Zero growth: Hong Kong Trade Development Council cuts 2015's export forecast on back of uncertain global economy

Hong Kong's Trade Development Council has cut its forecast for the city's export growth this year from 3 per cent to zero amid uncertainties in the global economy.

Hong Kong's Trade Development Council has cut its forecast for the city's export growth this year from 3 per cent to zero amid uncertainties in the global economy.

TDC director of research Nicholas Kwan Ka-ming said a possible interest rate rise in the United States could further weigh on Hong Kong's export sector in the medium and long term, but played down its impact on the city's export performance for the rest of the year.

"Most export orders for this year have been placed," Kwan said yesterday.

He said a possible US rate rise would dampen consumer sentiment in emerging markets and weaken demand for exports, but stressed the impact would become more prominent only in the longer term.

He noted Greece's debt crisis had continued to drag down the recovery of the European Union, one of Hong Kong's major export markets.

The TDC's export index, an indicator gauging the city's export performance, plunged from 46.8 in the previous quarter to 37.1 for this quarter - its lowest level in about three years.

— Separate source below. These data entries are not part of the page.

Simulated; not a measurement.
{"material": "NiB on Si(110)", "family": "metallic compounds on silicon and germanium", "design": {"semiconductor": "Si", "face": "(110)", "contact": "NiB"}, "name": "NiB on Si(110)", "semiconductor": "Si", "semiconductor_face": "(110)", "contact": "NiB", "contact_structure": "relaxed from COD 9008947", "contact_space_group": "Cmcm", "spin": "none, so any magnetic order is left out", "terminating_element": null, "segregated_element": null, "method": "Periodic cells of alternating semiconductor and contact, each with two interfaces and its own orientation of the contact, which takes the strain. The learned potential PET-MAD chose each cell's endings and arrangement. Our DFT code then relaxed all but the semiconductor's middle in r²SCAN (PAW, 480 eV). A barrier joins r²SCAN's Fermi level to the bulk's HSE06 band edges through the electrostatic potential in that middle, with spin–orbit coupling in the valence edge. It and the interface energy are means of the cell's two interfaces. The interface energy is against the bulk semiconductor and the strained contact, whose strain energy is the learned potential's, at the chemical potentials given, which are in the middle of any range that is left free, and against the pure element for any added atoms. That with no reservoir has each cell at the potentials that favour it least, of those that the two crystals allow. A relaxation has settled once its forces are under 0.12 eV/Å and the next step promises under 0.03 eV, or once they are under 0.35 eV/Å and two steps have gained under 0.03 eV.", 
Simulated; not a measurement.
{"material": "amorphous Ge₄₀Te₃₉S₂₁", "family": "selector and phase-change alloys", "design": {"base": "Ge", "second": "Te", "second_percent": 39, "third": "S", "third_percent": 21, "fourth": null, "fourth_percent": 0}, "nominal_atomic_percent": {"Ge": 40.0, "S": 21.0, "Te": 39.0}, "method": "One cell of this glass, which learned potentials quenched from the melt and DFT then relaxed. One cell's values scatter about the glass's. The melts were cooled under a load, which was chosen to bring six trial glasses near their measured densities. So fast a quench leaves more disorder than a real glass has, and the composition may really crystallise or unmix. VASP then calculated the cells in r²SCAN+rVV10 at one k-point, without spin. A cell counts as relaxed if no force is over 0.15 eV/Å. A learned potential proposes how the ions follow a strain or a field, and directions in which it slides are pinned. That can leave one cell's modulus a fifth too high. The moduli are Voigt's averages, an upper bound. Neighbours are counted within 0.4 Å of the sum of their covalent radii but not across four-membered rings, and their means are over the atoms. The mean bond length averages each kind of bond's median. The formation energy is from the elements' crystals and molecules, whose runs had their own cutoff and k-meshes, with no correction. The electrons' responses are plain r²SCAN's. The spectrum is of independent electrons on a finer mesh, with the empty bands raised by HSE06's shift. Tauc's line is fitted where α is 100,000 to 400,000 per cm. The index is at 1550 nm, from that spectrum alone. The index leaves out the defects' absorption, below the Tauc gap or under 0.25 eV in r²SCAN. A nearly gapless cell's index can be a fifth from the others'.", "check_against_measurements": {"summary": "Against measurements on chalcogenide films and glasses, this method's mean error, and its root-mean-square error in a change, were: density 3% low and 4% (32 cases, and 1 with no value); Young's modulus 14% low and 20% (32 cases); index 7% high and 11% (18 cases); dielectric constant κ 4% high and 24% (8 cases, and 2 with no value); Tauc gap 22% low and 29% (27 cases). Over amorphous materials of all sorts, they were 1% high and 2% for 50 bond lengths, and 1% high and 13% for 53 coordination numbers. Between like materials the Tauc gap did no better than predicting no change. There were too few cases to judge dielectric constant κ. No formation energy or thermal conductivity was compared.", "properties": {"density": {"bar": "met", "least_change_taken_as_resolved": "10%"}, "Young's modulus": {"bar": "missed, with an error in a change of 20%, against a bar of 13% and 44% for predicting no change", "least_change_taken_as_resolved": "22%"}, "refractive index": {"bar": "missed, with an error in a change of 11%, against a bar of 3.5% and 22% for predicting no change", "least_change_taken_as_resolved": "13%"}, "mean bond length": {"bar": "missed, with an error in a change of 2.7% among films, against a bar of 2% and 22% for predicting no change", "least_change_taken_as_resolved": "4%"}, "mean coordination number": {"bar": "missed, with an error in a change of 13% (15% among films), against a bar of 10% and 69% for predicting no change", "least_change_taken_as_resolved": "17%"}}, "failed": {"Tauc gap, between like materials": "an error in a change of 29%, against a bar of 9% and 24% for predicting no change"}}, "atoms_in_the_cell": {"Ge": 40, "S": 21, "Te": 39}, "density_g_per_cm3": 4.757, "youngs_modulus_gpa": 24.594, "mean_coordination": 2.84, "mean_bond_length_angstrom": 2.538, "formation_energy_ev_per_atom": -0.037, "static_dielectric_constant": 23.502, "refractive_index": 4.084, "tauc_gap_ev": 0.407, "bulk_modulus_gpa": 17.406, "shear_modulus_gpa": 9.725, "electronic_dielectric_constant": 13.283, "hse06_gap_between_levels_at_gamma_ev": 0.73, "failures": [], "structure_from_the_learned_potential": {"cubic_cell_side_angstrom": 14.472, "positions_angstrom": {"Ge": [[5.846, 2.26, 2.347], [7.903, 4.605, 7.126], [2.794, 6.618, 10.602], [2.321, 2.282, 11.873], [5.525, 2.753, 12.985], [13.441, 6.692, 12.139], [4.402, 8.539, 4.141], [8.0, 0.28, 8.143], [5.918, 13.746, 0.812], [7.209, 6.999, 10.795], [2.297, 2.126, 4.878], [2.194, 4.236, 13.505], [2.795, 7.582, 7.925], [14.184, 7.304, 9.857], [9.382, 11.205, 1.077], [11.643, 13.126, 13.414], [8.842, 0.518, 2.564], [13.042, 3.539, 14.338], [7.338, 7.567, 0.512], [2.349, 0.676, 8.467], [11.198, 13.568, 10.117], [6.201, 6.194, 6.176], [6.494, 3.117, 10.453], [2.961, 12.451, 5.199], [9.518, 5.117, 9.004], [10.423, 13.51, 6.206], [14.089, 12.773, 5.272], [9.799, 5.437, 12.91], [12.784, 10.998, 12.808], [0.637, 8.868, 4.102], [1.963, 0.431, 0.986], [3.017, 9.751, 1.503], [12.83, 7.882, 7.788], [4.357, 9.034, 6.624], [11.415, 8.009, 12.962], [11.373, 8.637, 3.605], [10.746, 5.413, 5.544], [0.757, 13.434, 11.25], [11.027, 5.544, 2.014], [6.025, 10.012, 13.172]], "S": [[12.786, 5.636, 0.655], [1.239, 12.054, 6.696], [12.403, 9.553, 14.443], [6.012, 5.381, 9.808], [0.413, 1.111, 11.941], [6.364, 8.16, 7.231], [4.343, 0.295, 2.114], [7.269, 1.469, 3.932], [1.049, 5.504, 9.509], [9.151, 3.899, 5.42], [7.543, 6.224, 12.925], [12.031, 4.746, 3.867], [13.4, 7.768, 3.15], [8.137, 9.686, 14.028], [9.524, 12.921, 14.057], [4.689, 10.398, 2.956], [3.877, 1.132, 12.978], [10.235, 7.64, 1.95], [2.448, 7.792, 3.025], [9.257, 7.192, 9.835], [11.454, 0.351, 11.929]], "Te": [[0.842, 11.573, 13.087], [7.917, 12.851, 6.374], [0.793, 0.551, 3.471], [4.698, 8.071, 14.257], [0.563, 11.252, 3.166], [11.91, 11.333, 6.503], [6.185, 9.41, 10.6], [6.258, 6.766, 3.594], [7.347, 1.298, 14.325], [13.131, 14.105, 0.826], [1.4, 6.724, 13.247], [9.263, 3.351, 10.941], [3.249, 2.886, 9.557], [1.676, 9.11, 9.969], [3.846, 5.103, 6.588], [9.107, 4.225, 0.889], [11.086, 0.398, 4.179], [12.013, 5.113, 7.898], [0.959, 3.139, 1.043], [3.958, 3.903, 3.904], [2.954, 13.123, 9.946], [6.546, 2.425, 7.512], [3.81, 0.494, 6.319], [9.984, 7.867, 5.681], [0.658, 3.412, 6.43], [14.318, 1.075, 7.721], [13.525, 12.681, 9.301], [4.811, 11.503, 7.031], [10.651, 0.876, 8.211], [11.803, 9.683, 10.799], [7.341, 13.948, 10.499], [13.105, 4.087, 11.792], [11.317, 1.809, 0.82], [9.245, 11.864, 10.319], [10.959, 11.184, 3.621], [4.838, 12.338, 13.35], [0.66, 7.315, 6.309], [4.463, 4.468, 0.258], [7.492, 12.503, 2.552]]}}, "structure_relaxed_by_dft": {"cubic_cell_side_angstrom": 14.4, "positions_angstrom": {"Ge": [[5.873, 2.169, 2.319], [7.871, 4.543, 7.047], [2.811, 6.688, 10.903], [2.284, 2.433, 11.95], [5.58, 2.832, 12.954], [13.265, 6.716, 12.045], [4.553, 8.506, 4.009], [7.763, 0.179, 8.011], [5.988, 13.524, 0.809], [7.071, 6.924, 10.727], [2.312, 2.029, 4.972], [2.155, 4.328, 13.616], [2.742, 7.587, 7.803], [14.185, 7.417, 9.836], [9.509, 10.864, 1.104], [11.659, 13.042, 13.356], [8.961, 0.468, 2.531], [13.016, 3.469, 14.153], [7.193, 7.654, 0.371], [2.219, 0.683, 8.615], [11.002, 13.411, 10.096], [6.148, 6.135, 6.187], [6.348, 3.039, 10.373], [2.883, 12.329, 5.285], [9.422, 5.102, 8.942], [10.374, 13.36, 6.192], [13.925, 12.556, 5.278], [9.736, 5.397, 12.864], [12.774, 10.917, 12.771], [0.752, 8.829, 3.945], [2.159, 0.417, 0.933], [3.05, 9.641, 1.364], [12.693, 8.043, 7.889], [4.356, 9.019, 6.484], [11.178, 7.984, 12.924], [11.528, 8.792, 3.338], [10.764, 5.579, 5.477], [0.56, 13.448, 11.363], [11.02, 5.536, 1.987], [5.758, 9.915, 12.866]], "S": [[12.699, 5.588, 0.525], [1.141, 11.783, 6.7], [12.261, 9.474, 14.383], [5.901, 5.304, 9.727], [0.423, 1.218, 12.139], [6.348, 8.121, 7.167], [4.412, 0.113, 2.138], [7.413, 1.497, 3.862], [1.17, 5.656, 9.521], [9.144, 4.076, 5.268], [7.442, 6.121, 12.834], [12.057, 4.787, 3.837], [13.492, 7.754, 2.91], [7.806, 9.674, 13.71], [9.613, 12.724, 14.111], [4.883, 10.251, 2.666], [3.888, 1.25, 12.958], [10.21, 7.614, 1.905], [2.582, 7.711, 2.97], [9.11, 7.174, 9.752], [11.311, 0.322, 11.86]], "Te": [[0.895, 11.476, 13.137], [7.883, 12.63, 6.256], [0.972, 0.393, 3.488], [4.541, 7.896, 13.967], [0.808, 11.203, 3.021], [11.852, 11.316, 6.942], [5.936, 9.285, 10.312], [6.319, 6.582, 3.596], [7.36, 1.18, 14.212], [13.166, 14.085, 0.809], [1.24, 6.815, 13.281], [9.157, 3.324, 10.837], [3.14, 2.963, 9.57], [1.842, 9.146, 9.974], [3.742, 5.195, 6.592], [9.045, 4.226, 0.934], [11.175, 0.35, 4.23], [11.921, 5.23, 7.897], [0.933, 3.071, 1.155], [3.989, 3.743, 3.987], [2.817, 13.086, 10.111], [6.412, 2.394, 7.309], [3.726, 0.376, 6.5], [10.242, 8.107, 5.549], [0.598, 3.34, 6.419], [14.153, 1.019, 7.701], [13.375, 12.55, 9.253], [4.781, 11.437, 7.17], [10.382, 0.796, 8.185], [11.597, 9.69, 10.781], [7.035, 13.769, 10.38], [13.213, 4.086, 11.599], [11.267, 1.78, 0.818], [8.971, 11.74, 10.303], [11.215, 11.391, 3.312], [4.638, 12.227, 13.323], [0.539, 7.494, 6.253], [4.494, 4.573, 0.319], [7.632, 12.393, 2.571]]}}, "run_times": ["melt and quench on a learned NEP in LAMMPS, and an anneal on PET-MAD-S 1.6, 6 runs (100 atoms): 1,205 to 1,273 s each on 4 vCPUs (AMD EPYC).", "r²SCAN+rVV10 relaxation in VASP, 6 runs (100 atoms): 492 to 988 s each on 16 vCPUs (AMD EPYC, Intel Xeon).", "r²SCAN response to a field in VASP, 4 runs (100 atoms): 1,440 to 4,115 s each on 16 vCPUs (AMD EPYC, Intel Xeon).", "r²SCAN+rVV10 force constants in VASP, 4 runs (100 atoms): 668 to 1,282 s each on 16 vCPUs (AMD EPYC, Intel Xeon).", "r²SCAN+rVV10 elastic constants in VASP, 6 runs (100 atoms): 814 to 1,736 s each on 16 vCPUs (AMD EPYC, Intel Xeon).", "HSE06 levels in VASP, 4 runs (100 atoms): 158 to 245 s each on 16 vCPUs (AMD EPYC, Intel Xeon).", "r²SCAN optical spectrum in VASP, 4 runs (100 atoms): 734 to 876 s each on 16 vCPUs (AMD EPYC)."]}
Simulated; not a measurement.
{"formula": "Sr2HgNpS5", "space_group": "Cmc2_1", "property": "magnetic ground state among collinear orders", "method": {"name": "r²SCAN+rVV10", "program": "dft", "known_error": "On compounds of Ce, Yb and the actinides in our tests, it told rightly whether a magnet has a net moment or is an antiferromagnet in 29 of 41, and gave moments to 30 of 43 that have no magnetic order."}, "notes": ["The moments are spins alone, and a site's is that within a sphere whose radius is about 0.4 of its atom's shortest bond.", "A label such as S1 counts that element's sites, in the structure's order.", "The values with spin–orbit coupling rest on a further run, with no atom moved and the spins started along c. All the others leave it out. A small change in an actinide's spin doesn't show that the coupling matters little.", "A partly filled 5f shell has several states in r²SCAN, and a calculation can end in one that is up to 0.1 eV per atom above the lowest, with another gap and another ranking of the magnetic orders.", "The moments on neptunium are the spins alone, without the orbital moment, which opposes the spin and is usually as large or larger. The real moments on neptunium, and their order, may be quite different, or they may vanish.", "r²SCAN puts the filled 5f levels of neptunium too high and the empty ones too low, so the real gap may be much wider than r²SCAN's."], "caution": "Some of these results are doubtful; see the notes after them.", "values": {"magnetic_order": "ferromagnetic", "kind_of_order_is_decided_in_this_method": false, "net_moment_μB_per_formula_unit": 3.0, "magnetisation_T": 0.16, "site_moments_μB": {"Np": 2.92, "S1": -0.04, "S2": -0.05, "S3": -0.05, "S4": -0.04}, "with_spin_orbit": {"sizes_of_spin_moments_μB": {"Np": 2.76}, "net_spin_moment_μB_per_formula_unit": 2.87}, "without_it_on_the_same_k_points": {"sizes_of_spin_moments_μB": {"Np": 2.92}, "net_spin_moment_μB_per_formula_unit": 3.0}, "list_of_orders": [{"order": "spins opposed in none of the Np–Np pairs at 4.06 Å, half at 6.71 Å and none at 8.94 Å", "energy_meV_per_magnetic_atom": -0.7}, {"order": "spins opposed in none of the Np–Np pairs at 4.06 Å, all at 6.71 Å and all at 8.94 Å", "energy_meV_per_magnetic_atom": -0.1}, {"order": "spins opposed in none of the Np–Np pairs at 4.06 Å, all at 6.71 Å and none at 8.94 Å", "energy_meV_per_magnetic_atom": -0.1}, {"order": "spins opposed in none of the Np–Np pairs at 4.06 Å, none at 6.71 Å and all at 8.94 Å", "energy_meV_per_magnetic_atom": 0.0}, {"order": "parallel spins", "energy_meV_per_magnetic_atom": 0}, {"order": "spins opposed in all of the Np–Np pairs at 4.06 Å, half at 6.71 Å and half at 8.94 Å", "energy_meV_per_magnetic_atom": 5.2}]}, "structure": {"cell": {"a": 4.062, "b": 17.418, "c": 12.457}, "sites": [["Sr", "4a", 0, 0.1093, 0], ["Sr", "4a", 0, 0.1263, 0.3733], ["Hg", "4a", 0, 0.4626, 0.2327], ["Np", "4a", 0, 0.2086, 0.6713], ["S", "4a", 0, 0.0578, 0.6181], ["S", "4a", 0, 0.2855, 0.0259], ["S", "4a", 0, 0.3023, 0.318], ["S", "4a", 0, 0.3598, 0.6816], ["S", "4a", 0, 0.496, 0.9178]], "relaxed_in": "r²SCAN+rVV10", "starting_structure": "a calculated one from the Alexandria database"}, "ground_state": {"method": "r²SCAN+rVV10", "program": "dft", "energy_above_hull_meV_per_atom": 16}, "notes_on_the_results": {"notes": ["By their coarse meshes of k-points, the list's energies can be several meV off.", "The magnetic order is undecided, since the lowest states are too close to rank with confidence. One of them has opposed spins and no net moment, and the values are for another.", "This is the lowest state found from eight collinear starts. The list's distances and energies, per Np, are from rougher runs with fewer k-points, on the structure relaxed from parallel spins. With the full k-points, and relaxed only where that promised a gain, the best other state lies within 0.1 meV per Np of it. The gap depends on the order: in r²SCAN+rVV10 and on the same k-points, another state, with opposed spins and no net moment, has a gap that is 0.07 eV wider. In the rougher runs, an opposed order at 0.0 meV per Np has a gap in r²SCAN+rVV10 that is 0.12 eV wider than parallel spins'. The list leaves out further states, from 0.0 up."]}}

The council blamed the slide on the worse-than-expected global economic performance and lingering concerns about a global economic downturn.

A reading below 50 reflects negative sentiment among exporters, while a higher figure points to positive sentiment.

"The global economy now faces several potential risks," said Kwan, noting that the mainland, another important trading partner, had seen economic growth slow.

The extent of the yuan's recent depreciation was far smaller than the fall of Southeast Asian currencies, giving limited support to Hong Kong's exports, the researcher added.

Ryan Lam Chun-wang, head of research at Shanghai Commercial Bank, expressed concern that the mainland's slowing growth would take a heavy toll on Hong Kong's economy and eventually cost more Hongkongers their jobs.

"The labour market remains strong because the deterioration in trade performance has yet to spread to other sectors," he said.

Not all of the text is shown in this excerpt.